[Mortgage Minute] Week of Apr. 11, 2016

Central Bank Statements Help Rates

Statements by the heads of the International Monetary Fund (IMF), the European Central Bank (ECB), and the U.S. Fed shared the same sentiment, the global economy needs support. IMF Managing Director Lagarde described economic growth in Europe as “too slow, too fragile”. ECB President Draghi said the ECB will do whatever it takes to stimulate growth and raise inflation. Inflation in the Eurozone is now -0.1%. The target is 2.0%. The minutes from the U.S. Fed meeting on March 16th supported recent comments that the Fed will take a gradual approach to raising the federal funds rate. These dovish central banker comments were well received by the bond markets, including U.S. mortgage-backed securities, helping mortgage rates remain at historical lows.

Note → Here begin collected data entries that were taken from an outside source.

DFT results

compound & space group & system & functional & surface energy γ [J m-2] \\
\hline
cubic TiNbVIr & #216 & (110) surface plane, 13.1 Å thick & PBEsol & 2.67 \\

Simulation summary

When TiPtCuIn (F-43m) (on the lattice of TiNiCuIn) is calculated with PET-OMat-S (machine-learned potential), the lowest optical phonon at the zone centre (negative if imaginary) is 124.5 cm⁻¹.

We ran r²SCAN on Ga2SiS (I-42d) (+1% uniaxial strain along [100]) and found that its volume is 21.6 Å³/atom.

We ran PBE0 on TiCu2Ag2Se4 (I-42m) (on the lattice of Ag2Cu2TiS4) and found that its computed smallest direct gap is 3.144 eV.

We ran PET-OMAD-S (machine-learned potential) on Zn5MgSe6 (P3m1) and found that its bulk modulus is 59 GPa.

When Cu8Rh (I4/mmm) is calculated with MACE-MPA-0 (machine-learned potential), the volume is 12.3 Å³/atom.

When TiV2Mo (F-43m) is calculated with MS0, the volume is 14.6 Å³/atom.

When SnCdSSe (P-6m2) (on the lattice of CdPbSSe) is calculated with GGA-PBEsol (remark: without LO-TO splitting), the highest zone-center phonon is 210 cm-1.

When Mg4BaGeSi2 (P4/mmm) is calculated with HISS+SOC, the volume is 22.8 Å³/atom.

In the lab, SiO2 (phase not stated) shows a band gap of 9.0 eV (indirect). We ran DFT-LDA on silicon dioxide (SiO2) (C2) and found that its computed band gap is 6.59 eV.

We ran GGA-PBEsol on PbTl2HgCl4 (C2/m) (-3% biaxial strain in the (100) plane) and found that its volume is 29.2 Å³/atom.

When InPd7 (Fm-3m) is calculated with GGA-PBEsol (remark: doubtful), the density of states within about 0.2 eV of the Fermi level is 1.364 states/eV per atom.

We ran v2-sregTM on SnHg2ZnTe4 (P3m1) (remark: doubtful: the gap is so narrow that the bands may be inverted) and found that its electron effective mass is 0.06 m_e.

We ran DD-r2SCANH on ordered Sc0.5Al0.5N (R-3m) and found that its computed band gap is 2.00 eV.

When WSe2O (P4/mmm) is calculated with DFT-LDA, the density of states within about 0.4 eV of the Fermi level is 0.348 states/eV per atom.

When K4H3F (I4/mmm) is calculated with GGA-PBEsol (remark: without LO-TO splitting), the highest zone-center phonon is 636 cm-1.

We ran HISS on V2MgTe4 (C2/m) and found that its hole mass (harmonic mean over directions) is 0.174 m_e and its largest spin moment on one atom is 2.151 μB.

DFT results

compound, system, theory, remark, effective vibrational energy ħΩ of the charge +1 state along the +1/0 configuration coordinate [meV], "E_rel (q = 0, from the q = +1 geometry) [eV]", "S (q = 0, from the q = +1 geometry)", effective vibrational energy ħΩ of the charge 0 state along the +1/0 configuration coordinate [meV], "spectral width of the emission at T = 0 K (e⁻ capture, initial q = +1) [eV]"
monoclinic hafnium(IV) oxide, "Lu substitutional on Hf (LuHf), total magnetic moment 2 μB for q = +1 and 1 μB for q = 0", HISS, the same atoms are lower as another defect; such values missed their lab check, 27, 1.30, 38, 29, 0.51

Computed values

Calculations on Ag3Tl2BiO6 (C2/m) with r2SCAN+D4 (remark: doubtful: the cell and its end members may not have kept one structure) yield an energy of mixing from AgTlO2 and AgBiO2 in the R-3m structure of -25.51 meV/atom.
B2GP-PLYP-D3(BJ)//ωB97X-D3(BJ) run on process PO2F(g) + e⁻ → POF(g) + O⁺(g) + 2e⁻ (remark: not checked against measurements) finished: 0 K thermochemical threshold energy = 18.28 eV
ωB97M-V//ωB97X-D3(BJ) run on gas-phase dissociative electron attachment e⁻ + InMe(hfac) → InMe + hfac⁻, hfac: hexafluoroacetylacetonato (remark: not checked against measurements) finished: 0 K thermochemical threshold energy = -1.30 eV
CCSD(T)//ωB97X-D3(BJ) run on gas-phase ion-pair formation e⁻ + SiCl2(SMe) → SiCl2⁺ + SMe⁻ + e⁻ (remark: not checked against measurements) finished: 0 K thermochemical threshold energy = 9.70 eV
r2SCAN-D4//ωB97X-D3(BJ) run on gas-phase dissociative electron attachment e⁻ + ZrCp2Me → ZrCp2⁻ + CH3 (remark: not checked against measurements) finished: 0 K thermochemical threshold energy = 2.16 eV
r2SCAN-D4//ωB97X-D3(BJ) run on the gas-phase dissociative ionization e⁻ + RuH(PF3)4 → Ru(PF3)4 + H⁺ + 2 e⁻ (remark: not checked against measurements) finished: 0 K thermochemical threshold energy = 16.39 eV
r2SCAN-D4//ωB97X-D3(BJ) run on O atom elimination from WO2I2 upon gas-phase electron capture to leave the WOI2⁻ anion (remark: not checked against measurements) finished: 0 K thermochemical threshold energy = 5.33 eV
ωB97M-V//ωB97X-D3(BJ) run on gas-phase ion-pair formation e⁻ + SnMe3(NC4H8) → SnMe2(NC4H8)⁺ + CH3⁻ + e⁻, ligand: pyrrolidino (remark: not checked against measurements) finished: 0 K thermochemical threshold energy = 8.72 eV
CCSD(T)//ωB97X-D3(BJ) run on the gas-phase dissociative electron attachment e⁻ + Si(SiCl3)Cl2 → Si(SiCl3)Cl⁻ + Cl (remark: not checked against measurements) finished: 0 K thermochemical threshold energy = 1.06 eV
r2SCAN-D4//ωB97X-D3(BJ) run on dissociative electron ionisation of isolated Pt(C2H4)(CO)3 (products: Pt(C2H4)(CO)2, CO⁺, 2 e⁻) (remark: not checked against measurements) finished: 0 K thermochemical threshold energy = 14.23 eV
PBE0-D3(BJ)//ωB97X-D3(BJ) run on gas-phase dissociative electron attachment e⁻ + Al(nBu)Cl2 → Al(nBu)Cl + Cl⁻ (remark: not checked against measurements) finished: 0 K thermochemical threshold energy = 1.48 eV
ωB97M-V//ωB97X-D3(BJ) run on gas-phase dissociative ionization e⁻ + VCp → V + Cp⁺ + 2 e⁻ (remark: not checked against measurements; unsure, as CCSD(T) disagrees; a ground state's spin is unsure) finished: 0 K thermochemical threshold energy = 11.73 eV
B2GP-PLYP-D3(BJ)//ωB97X-D3(BJ) run on gas-phase ion-pair formation e⁻ + InF3(NHMe2) → InF3⁻ + HNMe2⁺ + e⁻ (remark: not checked against measurements) finished: 0 K thermochemical threshold energy = 7.41 eV
r2SCAN-D4//ωB97X-D3(BJ) run on gas-phase ion-pair formation e⁻ + La(OMe)3 → La(OMe)2⁺ + OCH3⁻ + e⁻ (remark: not checked against measurements) finished: 0 K thermochemical threshold energy = 7.76 eV
PBE0-D3(BJ)//ωB97X-D3(BJ) run on electron-impact ion-pair formation from gas-phase SiH2(NSi2H6) yielding SiH2⁻ and rearranged NSi2H6⁺ (remark: not checked against measurements) finished: 0 K thermochemical threshold energy = 8.43 eV
PBE0-D3(BJ)//ωB97X-D3(BJ) run on electron-impact ion-pair formation from gas-phase CF3OCH3 giving CH3OCF2⁺ and F⁻, parent molecule: methyl trifluoromethyl ether (remark: not checked against measurements) finished: 0 K thermochemical threshold energy = 9.34 eV
B2GP-PLYP-D3(BJ)//ωB97X-D3(BJ) run on gas-phase dissociative electron attachment e⁻ + InBr3(SMe2) → InBr2(SMe2)⁻ + Br (remark: not checked against measurements) finished: 0 K thermochemical threshold energy = 0.54 eV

First-principles data

According to hybrid DFT (HSE06), Ti<sub>6</sub>HfAl in P-6m2 (-0.5% equibiaxial strain in (0001)) has a theoretical bandgap energy of 0.0 eV. At the hybrid DFT (HSE06) level, HfSe in P-6m2 (remark: without LO-TO splitting) shows a highest Γ-point phonon frequency of 221 cm⁻¹. At the DFT (r2SCAN) level, Na2Bi2O2SSe in P4mm (-1.5% uniaxial strain along [001]) (remark: without LO-TO splitting) shows a highest Γ-point phonon frequency of 448 cm⁻¹. At the DFT (r2SCAN) level, In<sub>4</sub>Al<sub>2</sub>NP<sub>5</sub> in Pm shows a lattice parameter along the a axis of 6.863 angstrom, a cell parameter along the b axis of 3.966 angstrom, a lattice parameter c of 9.723 angstrom, a mass per unit volume of 4.280 g/cm^3, a mean nearest-neighbour (NN) spacing of 2.340 angstrom and a β (conventional cell) of 90.30 deg. According to WC, HgBi2F8 in C2/m (remark: doubtful: it relaxed to a cell whose proportions differ from the given one's by over 8%) has a softest optical mode frequency at q = 0 (negative if unstable) of 28.69 cm⁻¹. According to DFT-PBEsol, Ni2InSn in Cmcm (remark: without LO-TO splitting) has a highest Γ-point phonon frequency of 209 cm⁻¹. At the DFT (LDA) level, MnSi<sub>2</sub> in Fm-3m shows an electronic DOS in a window of about ±0.2 eV centered on the Fermi energy of 1.106 states/eV per atom, a ⟨v<sub>F</sub>⟩ of 3.275 10⁵ m/s, a spin polarisation in the vicinity of the Fermi level of -17.47 % and a maximum site-projected spin moment of 0.927 μB. According to DFT-PBEsol, SrBiSbSnO<sub>6</sub> in R3 (remark: doubtful) has a hole eff. mass (directional harmonic avg.) of 3.320 m₀.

Simulation summary

r2SCAN run on Tl4WO5 (#85) finished: theoretical min. direct gap = 2.27 eV
r2SCAN+rVV10 run on KSrMg2Sn2 (#129) finished: volume = 31 Å3/atom
r2SCAN run on FeAlN2 (#156) finished: ρ = 4.24 g cm⁻³, energy relative to the most stable decomposition products = 65 meV/atom, atomisation energy per atom = 5.28 eV/atom
r2SCAN run on Ti6NiSb6 (#189) finished: incompressibility = 105 GPa
r2SCAN+U+rVV10 run on Mo2Tc2O13 (#36) finished: incompressibility = 24 GPa
r2SCAN run on CrNbO (#129) finished: net magnetic moment μ = 0.0 μB per atom
HSE06 run on lutetium orthoaluminate (#206) finished: theoretical min. direct gap = 6.41 eV
r2SCAN+rVV10 run on MgCdTe2 (#155) finished: net magnetic moment μ = 0.0 μB per atom
r2SCAN run on double perovskite strontium aluminum niobate finished: ion-clamped dielectric constant (r²SCAN) = 4.21
r2SCAN run on Pd3Pb3Bi4 (110) (#97), slab: large finished: r²SCAN ΔE_ads(H) = -0.10 eV, ΔE_ads(CO) at the r²SCAN level = -0.95 eV, r2SCAN adsorption energy of H relative to that of CO = 0.86 eV
r2SCAN run on TbCu4Ag (#216) (remark: 4f levels left out) finished: theoretical band-gap energy = 0.0 eV
r2SCAN run on Ba2SrO(O2)2 (#139) finished: net magnetic moment μ = 0.0 μB per atom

With ωB97M-V//r2SCAN+rVV10, we obtain for (cyclopentadienyl)tris(dimethylamido)hafnium adsorbed on a full inhibitor layer of acetic acid (bound by AcOH + OH* → C2H3O2* + H2O; 3.4 per nm²), less one molecule per cell, on amorphous SiO2 with 4.1 OH per nm² (1.45 nm² cell) (remark: not checked against measurements; one patch of a glass that a learned potential made; the slab has a lower form) a molecular E_ads, negative for exothermic adsorption of -1.02 eV.
Calculations on MoCl5 adsorbed on bare TiN(100) (1.16 nm² cell) with optB88-vdW//r2SCAN+rVV10 (remark: not checked against measurements) yield a molecular E_ads, negative for exothermic adsorption of -5.89 eV.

Computed values

1. Fe2SnTa in Fm-3m, No. 225: MS0 (remark: not the ground state) average DOS within approximately ±0.4 eV of the Fermi level 0.870 states/eV per atom, spin polarization near the Fermi level -18.65 %, maximum local spin moment 1.296 μ_B
2. ordered Mg0.25Zn0.75O in I4/mmm, No. 139, (100) slab, 10.6 Å thick film: r²SCAN+D4 theoretical energy gap 1.73 eV; vs experiment: Mg0.25Zn0.75O (alloy, P63mc): band gap = 3.83 eV (film, optical absorption)
3. Fe4MoPt in F-43m, No. 216, neutral vacant molybdenum site (Va_Mo), 24-site supercell, all Δμ = 0 relative to the elemental phases: rMS-RPBEl (remark: doubtful: it includes the strain energy of another functional's geometry) defect formation energy 2.92 eV
4. MgS2 in R-3m, No. 166, (11-20) slab, 9.8 Å thick film: r2SCAN VBM depth below vacuum 5.18 eV
5. AgIn7 in P-6m2, No. 187: PET-OMat-S (machine-learned potential) highest phonon frequency at q = 0 for the cell used in the calculation 107.8 cm⁻¹
6. AgSr2 in I4/mcm, No. 140, (101) slab, 7.9 Å thick film: r2SCAN surface energy 0.45 J m⁻²
7. Bi2Fe4SO8 in Pm, close pair: HSE06 (remark: not the ground state) theoretical largest spacing between adjacent energy levels near the Fermi level 1.774 eV, theoretical occupied-unoccupied gap 1.774 eV, total spin moment per cell 32 μ_B, maximum local spin moment 4.216 μ_B
8. cobalt digermanide (CoGe2) in I4/mcm, No. 140, (101) slab, 7.5 Å thick film: HSE06 (remark: doubtful: it includes the strain energy of another functional's geometry) surface energy 1.03 J m⁻²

At the r²SCAN+SOC level, Li substituting for Mg (8-fold site) in Mg4Au5Cu (space group P4/mmm) (1 in 16) (remark: doubtful: it includes the strain energy of another functional's geometry) shows a ΔE_sub of 0.14 eV.
At the HSEsol level, the (010) surface of NiCu4Al2 (space group Cm) (5.4 Å film) shows a workfunction of 4.41 eV.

First-principles data

At the DD-RSH-CAM+SOC level, CaMg2Hg3O6 (C2/m, No. 12) shows a theoretical lowest direct bandgap of 4.756 eV.
At the RS-DDH level, InGaCl6 (C2, No. 5) (constrained to the InAlCl6 lattice) shows a theoretical lowest direct bandgap of 6.414 eV.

Simulation summary

A Vac_{Ta}× center in TaSiCSn [Pmm2, #25] (pure-element reservoirs, 32-atom supercell) was studied in PET-OMAD-S (machine-learned potential), where its energy of formation equals 1.11 eV.

Within PBEsol, a Nb_{Ti}× center in Ti₂NbAl₉ [C2/m, #12] (pure-element reservoirs, 36-atom supercell) is found to have an energy of formation of -0.07 eV.

A Vac_{O}× center (4-fold site) in ordered Sn₀.₅Si₀.₅O₂ [Cmmm, #65] (pure-element reservoirs, 24-atom supercell) was studied in r2SCAN, where its energy of formation equals 4.03 eV.

A S_{Sb}× center (6-fold site) in Sb₂SSeTe [R3m, #160] (pure-element reservoirs, 35-atom supercell) was studied in PBE+D3 (remark: doubtful: it includes the strain energy of another functional's geometry), where its energy of formation equals 1.64 eV.

A Caᵢ× center in CaCd₃ [Pm-3m, #221] (in the cadmium-rich limit, using a cell of 32 atoms) was studied in PET-OMat-S (machine-learned potential), where its energy of formation equals 0.01 eV.

An In_{Sc}× center (site 3 of 3) in Sc₂InN₃ [P-3m1, #164] (pure-element reservoirs, 48-atom supercell) was studied in PBEsol, where its energy of formation equals 4.55 eV.

A Vac_{Zn}× center in chalcopyrite-type ZnGeP₂ (pure-element reservoirs, 32-atom supercell) was studied in r2SCAN (remark: doubtful), where its energy of formation equals 3.38 eV.

Within PBE+D3(BJ), a neutral Se vacancy (site 1 of 3) in In2Ga2Se3Te [P3m1] (32-atom cell, from the pure elements) is found to have an energy of formation of 2.29 eV.

A neutral Sn vacancy (site 3 of 3) in Sn3GeO8 [Pmmm] (24-atom cell, from the pure elements) was studied in PBE (remark: doubtful: it includes the strain energy of another functional's geometry), where its energy of formation equals 11.74 eV.

A Vac_{Ag}× center (site 4 of 4) in AgAl [Pm, #6] (in the silver-rich limit, using a cell of 32 atoms) was studied in r2SCAN, where its energy of formation equals 0.48 eV.

A Vac_{Sb}× center in ordered AlAs₀.₅Sb₀.₅ [P-4m2, #115] (pure-element reservoirs, 32-atom supercell) was studied in PBEsol, where its energy of formation equals 2.78 eV.

Within PET-OMat-S (machine-learned potential), a Cᵢ× center in Ti₂CO [R-3m, #166] (pure-element reservoirs, 28-atom supercell) is found to have an energy of formation of 4.43 eV.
Crystal  Symmetry  System  experimental value  Method  Remark  ω$_{max}$(Γ) [cm-1]
BaYSe$_{2}$F  P4/mmm  (001) biaxial strain, ε$_{∥}$ = -3%, ε$_{⊥}$ = 0  -  PBEsol  without LO-TO splitting  442
SrNiSeO$_{6}$  P312  pressurized to 6 GPa  -  LDA  without LO-TO splitting  745
L10 VPt  -  -  -  PET-OMat-S (machine-learned potential)  without LO-TO splitting  215
ScAlN$_{2}$  R-3m  uniaxially strained by -0.8% along [11-20]  -  r2SCAN  without LO-TO splitting  706
CrB-type yttrium monosilicide  -  uniaxially strained by -1.6% along [100]  -  r2SCAN  without LO-TO splitting  334
Bi$_{3}$S$_{3}$O$_{2}$  I4/mmm  (001) biaxial strain, ε$_{∥}$ = +2.4%, ε$_{⊥}$ = 0  -  HSE06+D3(BJ)  without LO-TO splitting  544
CrPt$_{5}$  P-62m  -  -  SevenNet-l3i5 (machine-learned potential)  not the ground state; without LO-TO splitting  172
Nb$_{2}$VRh  P4/mmm  +1.5% equibiaxial strain in (001)  -  r2SCAN  without LO-TO splitting  272
NiZnGa  P42/mmc  -  -  HSE06  without LO-TO splitting  274
CaCuO$_{2}$  P4/mmm  -  CaCuO2 (infinite-layer, P4/mmm): highest zone-centre phonon 573 cm⁻¹ (film, 300 K, infrared reflectivity)  PBEsol  without LO-TO splitting  601
Ti$_{2}$AgAl$_{3}$  Cmmm  +1.5% equibiaxial strain in (010)  -  PET-OMat-S (machine-learned potential)  without LO-TO splitting  315
La$_{2}$NiZn  Amm2  pressurized to 6 GPa  -  HSE06  without LO-TO splitting  200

The JOLTS and ISM reports released last week shows that the U.S. economy is on far better footing than the overall global economy. The JOLTS report, which measures job openings and labor turnover rates, showed that job openings rose and voluntary quits increased. Both are signs of an improving labor market. The ISM Services index measures expansion or contraction in the services sector of the economy. Readings above 50 indicate expansion, and at 54.5, the March reading shows that the service sector expanded again at a better pace than the previous two months.





Week Ahead

Factors:  The Retail Sales report will be released on Wednesday. Consumer spending accounts for about 70% of economic output in the U.S., and the retail sales data is a key indicator. The consumer price index (CPI) will come out on Thursday. CPI is a widely followed monthly inflation report that looks at the price change for goods and services which are sold to consumers.